▶ Assignment
The word "planes" marks the lines to report; pull each of them from the listing.

▶ Exercise material
{"formula": "Ti2NbGe2", "sg": "P4/mbm, no. 127", "xc": "DFT-PBEsol", "elastic constant C33 [GPa]": 224.2, "elastic constant C44 [GPa]": 110.1, "Poisson's ratio (Hill average)": 0.249, "longitudinal speed of sound in a polycrystal [km/s]": 6.399, "transverse speed of sound in a polycrystal [km/s]": 3.700, "elastic Debye temperature [K]": 487.5}
{"formula": "Y2Ru3Cu", "sg": "R-3m, no. 166", "case": "(0001) in-plane biaxial strain of +3.6%", "xc": "DFT (r2SCAN)", "density of states within about 0.2 eV of the Fermi level [states/eV per atom]": 1.133, "energy relative to the unstrained cell [meV/atom]": 38.10, "mean in-plane stress, positive in tension [GPa]": 9.056}
{"formula": "iron distannide", "sg": "Fddd, no. 70", "case": "↑↓↑↓ spin stacking of (010) planes", "xc": "OFR2", "net magnetic moment [μB per atom]": 0.0}
{"formula": "cobalt disilicide", "sg": "I4/mcm, no. 140", "xc": "hybrid DFT (HSE06)", "density of states within about 0.2 eV of the Fermi level [states/eV per atom]": 0.229}
{"formula": "As4TeO7", "sg": "P-1", "xc": "r2SCAN+D3(BJ)", "density [g/cm³]": 4.217, "mean distance to the nearest neighbour [Å]": 1.788, "lattice constant a [Å]": 6.834, "lattice constant b [Å]": 7.425, "lattice constant c [Å]": 8.817, "mean distance from the Te site to its first shell of neighbours [Å]": 2.398}
{"formula": "Ta3Hf3GeSi2", "sg": "P-62m, no. 189", "xc": "PET-OMat-S (machine-learned potential)", "volume [Å³ per atom]": 18}
{"formula": "B19 TiAu", "case": "under 5 GPa pressure", "xc": "DFT (r2SCAN)", "density of states within about 0.2 eV of the Fermi level [states/eV per atom]": 0.650, "mean Fermi velocity [10⁵ m/s]": 3.940, "spin polarisation near the Fermi level [%]": 28.04, "largest spin moment on one atom [μB]": 0.861, "experiment": "TiAu (orthorhombic Pmma) at ambient pressure: ordered moment 0.15 μB (for Ti, neutron diffraction)"}
{"formula": "Sr2NiAu", "sg": "P6_3/mmc, no. 194", "xc": "WC", "formation energy [eV per atom]": -0.3}
{"formula": "HfNi6Ge6", "sg": "P6/mmm", "case": "-1.5% biaxial strain in the (0001) plane", "xc": "hybrid DFT (HSE06)", "density of states within about 0.4 eV of the Fermi level [states/eV per atom]": 0.393, "energy relative to the unstrained cell [meV/atom]": 6.135, "mean in-plane stress, positive in tension [GPa]": -4.994}
{"formula": "zinc-blende GaN", "sg": "F-43m", "case": "+1.6% uniaxial strain along [110]", "xc": "hybrid DFT (HSE06)", "calculated band gap [eV]": 2.9, "experiment": "unstrained GaN (zincblende, F-43m): band gap 3.3 eV (low temperature)"}
{"formula": "beta-cristobalite-type GeO2", "sg": "I-42d", "xc": "DFT (LDA)", "shear modulus (Hill average) [GPa]": 15.06, "Young's modulus (Hill average) [GPa]": 37.91, "elastic constant C11 [GPa]": 56.71, "elastic constant C12 [GPa]": -4.61, "elastic constant C13 [GPa]": 23.10, "experiment": "GeO2 (amorphous, glass): Young's modulus 43.3 GPa; GeO2 (amorphous, vitreous): shear modulus 18.1 GPa (298 K)"}
{"formula": "SrCaIrGaO6", "sg": "Cm, no. 8", "case": "uniaxial strain ε = -2% along [001]", "xc": "DFT (r2SCAN)", "longest distance from Sr to its first shell of neighbours [Å]": 2.567, "mean transverse strain [%]": 0.745}
{"formula": "Li2MnGeSe4", "sg": "I-42m, no. 121", "xc": "PET-OMat-S (machine-learned potential)", "volume [Å³ per atom]": 24}
{"formula": "Ni2Cu3In5", "sg": "P3m1, no. 156", "xc": "DFT-PBEsol", "lattice constant a [Å]": 3.107, "lattice constant c [Å]": 20.79, "density [g/cm³]": 8.427, "mean distance to the nearest neighbour [Å]": 2.625}
{"formula": "BaPb2Te3", "sg": "P-3m1, no. 164", "case": "(0001) in-plane biaxial strain of -0.5%", "xc": "evGW0@PBEsol", "calculated smallest direct gap [eV]": 1.774, "median energy of the optical transitions [eV]": 3.370}
{"formula": "Au3Cu2", "sg": "R-3m, no. 166", "case": "lattice parameters set to Pd3Cu2 values", "xc": "PET-OMAD-S (machine-learned potential)", "bulk modulus [GPa]": 292}
{"formula": "cesium tetrafluoromanganate(II)", "sg": "I4/mmm, no. 139", "xc": "SevenNet-0 (machine-learned potential)", "bulk modulus [GPa]": 30}
{"formula": "NdBiO2Te", "sg": "P2_1/m, no. 11", "xc": "r2SCAN+SOC", "mean electron effective mass [electron masses]": 1.12}
{"formula": "Mo3RuIrPt", "sg": "Amm2", "case": "-2.4% uniaxial strain along [001]", "xc": "DFT-PBEsol", "volume [Å³ per atom]": 14}
{"formula": "NaInBiH", "sg": "P6_3mc, no. 186", "xc": "DFT (r2SCAN)", "formation energy [eV per atom]": -0.2}
{"formula": "SnVF5", "sg": "Immm, no. 71", "case": "↑↓↑↓ spin stacking of (110) planes", "xc": "DFT (r2SCAN)", "largest spin moment on one atom [μB]": 1.623}
{"formula": "CdGeTeO6", "sg": "P-31m, no. 162", "xc": "mBEEF", "density of states within about 0.4 eV of the Fermi level [states/eV per atom]": 0.585}
{"formula": "CoPtAl6", "sg": "R3m, no. 160", "xc": "DFT (r2SCAN)", "net magnetic moment [μB per atom]": 0.2}
{"formula": "Ti3NbC2N2", "sg": "R3m, no. 160", "case": "uniaxial strain ε = -3% along [11-20]", "xc": "PET-OMat-S (machine-learned potential)", "volume [Å³ per atom]": 10}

▶ Result
{"formula": "iron distannide", "sg": "Fddd, no. 70", "case": "↑↓↑↓ spin stacking of (010) planes", "xc": "OFR2", "net magnetic moment [μB per atom]": 0.0}
{"formula": "SnVF5", "sg": "Immm, no. 71", "case": "↑↓↑↓ spin stacking of (110) planes", "xc": "DFT (r2SCAN)", "largest spin moment on one atom [μB]": 1.623}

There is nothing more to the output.